Exactly how many thousands there were, however, is a matter of debate. The National Park Service no longer does crowd estimates in Washington, D.C., and media figures ranged from “thousands” to the Advocate’s perhaps overly optimistic 200,000. Organizers estimated 150,000 attendees.
While most media outlets went with “tens of thousands,” the numbers, whatever they really were, could only tell a fraction of the story.
The march itself stopped traffic for hours, and over an hour after organizers began the speeches in front of the Capitol, marchers were still heading east on Pennsylvania Avenue from the White House.
Glancing towards the Capitol dome from the National Archives at 7th Street NW and Pennsylvania Ave. at 1 pm showed nothing but a solid river stretching into the distance, and a glance back the way they had come offered nearly the same view. By 3:30 pm, the flow had slackened, but that mighty river was still a powerful stream.
Activists of every age and gender, from across the country, filled the west lawn of the Capitol and much of the area around its reflecting pool, illustrating the heterogeneity of the LGBT community. White, black, Latino, Asian, male, female and everywhere in between were represented, some carrying signs like “Gender is overrated!” or Tshirts reading “I survived the Bush administration.”
Contingents of LGBT veterans and servicemembers were followed by a large group of Socialists, drumming on plastic pails and carrying placards reading “Out, proud and fighting for LGBT liberation.”
Meanwhile, on the stage were speakers ranging from Cleve Jones to Cynthia Nixon, Judy Shepard to Lady Gaga.
Gaga’s poker face evaporated when facing the crowd; a grin split her face from ear to ear, and she was met with roars of approval when she said, “I refuse to accept any misogynistic and homophobic behavior in music, lyrics, or actions in the music industry.”
“I am so very honored to have this platform here today,” she noted.
Julian Bond, chairman of the NAACP, established the LGBT rights movement as part of the larger civil rights movement, of which he has been a part for decades.
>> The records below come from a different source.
Surrogate-model predictions for possibly hypothetical materials.

With ML-r2SCAN meta-GGA, we obtain for Tm4CdO2 [P-3, #147] a ρ(300 K) of 74 μΩ·cm.
Calculations on Ta14Fe5CuRu2 [P4] with ML-r2SCAN meta-GGA yield a ρ(300 K) of 54 μΩ·cm.
With ML-PBEsol+SOC, we obtain for Zn3Ge [I41/amd] a ρ(300 K) of 11.5 μΩ·cm.
Calculations on ZrPdZn [P63/mmc, #194] with ML-r2SCAN meta-GGA yield a ρ(300 K) of 33.2 μΩ·cm.
Calculations on GeInTe3 [R3m] with ML-r2SCAN meta-GGA yield a ρ(300 K) of 72 μΩ·cm.
Calculations on Nd2Zr3N3 [P4/nmm, #129] with ML-r2SCAN meta-GGA yield a ρ(300 K) of 43.3 μΩ·cm.
Calculations on Ca3Ag8Ga3 [Immm, #71] with ML-r2SCAN meta-GGA yield a ρ(300 K) of 23.6 μΩ·cm.
Calculations on Nd4N3Br [P63/mmc, #194] with ML-r2SCAN meta-GGA yield a ρ(300 K) of 86 μΩ·cm.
{"formula": "LaGa2Au3", "sg": "P4/mmm, no. 123", "xc": "ML-r2SCAN meta-GGA", "hyperbolic bandwidth [eV]": 0.000}
{"formula": "Zr5AlRu6", "sg": "Immm, no. 71", "xc": "ML-r2SCAN meta-GGA", "hyperbolic bandwidth [eV]": 0.000}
Neural-network predictions (not calculations)

glassy Zn0.73Pb0.2Al0.07O1.035 by ML-r²SCAN (remark: a learned potential made the glass) → zero-frequency dielectric constant 15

K2SnCl6(111)/BaSiF6(11-20) interface | ML-r2SCAN+rVV10 (remark: this method failed a lab check) | work of separation 0.29 J/m²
* Co3Ag gate electrode on hafnium silicate: ML-r²SCAN (remark: a learned potential made the glass) ideal work of separation with unrelaxed surfaces 0.51 J/m²
* TiGeO4 (Cmmm), N substituting for O: ML-r2SCAN with HSE06 band edges (remark: further charges may be stable) (0/-1) charge transition level above the VBM 1.45 eV
* Bi5Tm5Se7S7 (Imm2), neutral S-site vacancy, S-rich: ML-r2SCAN+rVV10 formation energy 2.87 eV
* Al3Lu5 (I4/mmm): ML-r²SCAN Drude plasma frequency 2.42 eV
* Nb(110) on YPO4(100) (zircon structure): ML-r2SCAN+rVV10 (remark: this method failed a lab check) ideal work of separation 1.08 J/m²
* RaSn2Sb2O9 (Ibam), at 300 K: ML-r²SCAN isotopically pure lattice thermal conductivity 3.15 W/m-K
* Ti2CCl2–1L bismuth oxyiodide interface: ML-r2SCAN+rVV10 work of separation without relaxation 0.23 J/m²
* Y6Pt2Ru (Immm): ML-r²SCAN ΔHf -0.73 eV atom⁻¹
* La3Sc4Te2Ir3Se4 (P4mm): ML-PBEsol + SOC electrical resistivity at 300 K 50 micro-ohm cm
* As20H18Ge2 (Cmc21): ML-HSE06 estimated band gap 2.04 eV
* Co10Nb8Mn15Ta12Zr5 (P2/m): ML-r²SCAN bulk elastic modulus 171 GPa
* Cmcm Ta3N5(001) on I-42d CuInSe2(110): ML-r2SCAN+rVV10 with HSE06 band edges valence band offset (Ta3N5 relative to CuInSe2) -0.94 eV
* Pm-3m YPd3(110) on P63/mmc WS2(0001), fit 2: ML-r2SCAN+rVV10 (remark: this method failed a lab check) ideal work of separation 1.23 J/m²
* CuGeAsSe (Pmn21): ML-r²SCAN rigidity modulus 35.1 GPa
* BiNaO2 (P63/mmc), (0001) slab: ML-r²SCAN O adsorption energy (r2SCAN) 2.64 eV
* sodium(110) deposited on zinc oxide (11−20) (wurtzite structure): ML-r2SCAN+rVV10 (remark: this method failed a lab check) ideal work of separation 1.00 J/m²
* LaZn2SnN (P4/mmm): ML-r²SCAN rigidity modulus 41.7 GPa
* Cu6V2ZrGe3O17 (I41/amd), (1 0 0) slab, from the bulk band edges: ML-HSE06 IP 6.47 eV
* Sr0.5Pb0.5SnO3/strontium stannate heterostructure on a (001) SrTiO3 substrate: an ML model of a dielectric-dependent hybrid + SOC (remark: this method failed a lab check) conduction band offset (SrSnO3 relative to Sr0.5Pb0.5SnO3) -0.08 eV
* monolayer Bi2Se3 on TaN(100): ML-r2SCAN+rVV10 with HSE06 band edges (remark: this method failed a lab check) n-type Schottky barrier height -0.76 eV
* AlPSb (Sb content 75%)/Hg0.1875Zn0.5Cd0.3125Se heterostructure on a (001) InAs0.1875P0.8125 substrate: ML-HSE06 + SOC (remark: this method failed a lab check) conduction band offset (Hg0.1875Zn0.5Cd0.3125Se relative to AlP0.25Sb0.75) -0.92 eV
* a-Hf0.46Al0.43Ta0.11O1.84: ML-r2SCAN+rVV10 (remark: a learned potential made the glass) mass per unit volume 7.15 g cm⁻³
* MgPt3Hf2 (P4mm), (1 1 2) slab: ML-r²SCAN surface energy σ 1.70 J/m²
* SrBiO2F (Cmcm): ML-r²SCAN ε∞ 3.67
* monoclinic niobium triselenide (001)/tetragonal thorium oxysulfide (001): ML-r2SCAN+rVV10 (remark: this method failed a lab check) ideal work of separation 0.39 J/m²
* W3TiCs2O12 (R-3m): ML-r²SCAN average electron effective mass 1.37 m₀
* Mg2CrSiMoPd4 (Pbam): ML-r²SCAN rigidity modulus 59 GPa
* Zn2HgMgS4 (I-42m), Al substituting for Mg: ML-HSE06 (remark: further charges may be stable) (+1/0) charge transition level above the VBM 2.66 eV
* LiMgCrP2O8 (Cm): ML-r²SCAN ε∞ 3.08
* AgAsOSe (P21), (0 1 1) slab: ML-r²SCAN surface energy σ 0.20 J/m²
* Bi2O2Se (C2/c), (1 1 -1) slab, from the bulk band edges: ML-r2SCAN+rVV10 IP 4.86 eV
* PbZr0.75Ti0.25O3/Ba0.5Sr0.5Zr0.75Sn0.25O3 heterostructure on a (001) KTaO3 substrate: an ML model of a dielectric-dependent hybrid + SOC (remark: this method failed a lab check) valence band offset (PbZr0.75Ti0.25O3 relative to Ba0.5Sr0.5Zr0.75Sn0.25O3) 1.44 eV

“Black people of all should not oppose equality, and that is what marriage is all about,” Bond said. “We have a lot of real and serious problems in this country, and same-sex marriage is not one of them.”
His pro-gay sentiments have put him at odds with some African American clergy over the last few years. Many ministers have sided with white evangelical Christians in fighting against legislative and social gains by LGBT people.
Many marchers and some speakers took issue with President Barack Obama, who spoke the night before at the Human Rights Campaign’s national banquet.
At the dinner, Obama pledged to end the military’s ban on openly gay personnel and expressed his continued support for LGBT equality, but those at the march were dismayed at the simple repetition of campaign promises without actually saying when he would do those things.
Many pundits and advocates describe the march as a sort of Stonewall 2.0, using computer jargon to refer to the youth of many of the participants.
However, the computer references might also point to the impatience of the internet generation; many are accusing Obama of betraying his campaign promises to the LGBT community, althought he has been in office for less than nine months.
“I take him at his word,” said Gavin Creel, star of the Broadway musical Hair. “This is just the beginning.”
Creel and the rest of the cast let a matinee show go dark to attend the march, and perform songs from the musical.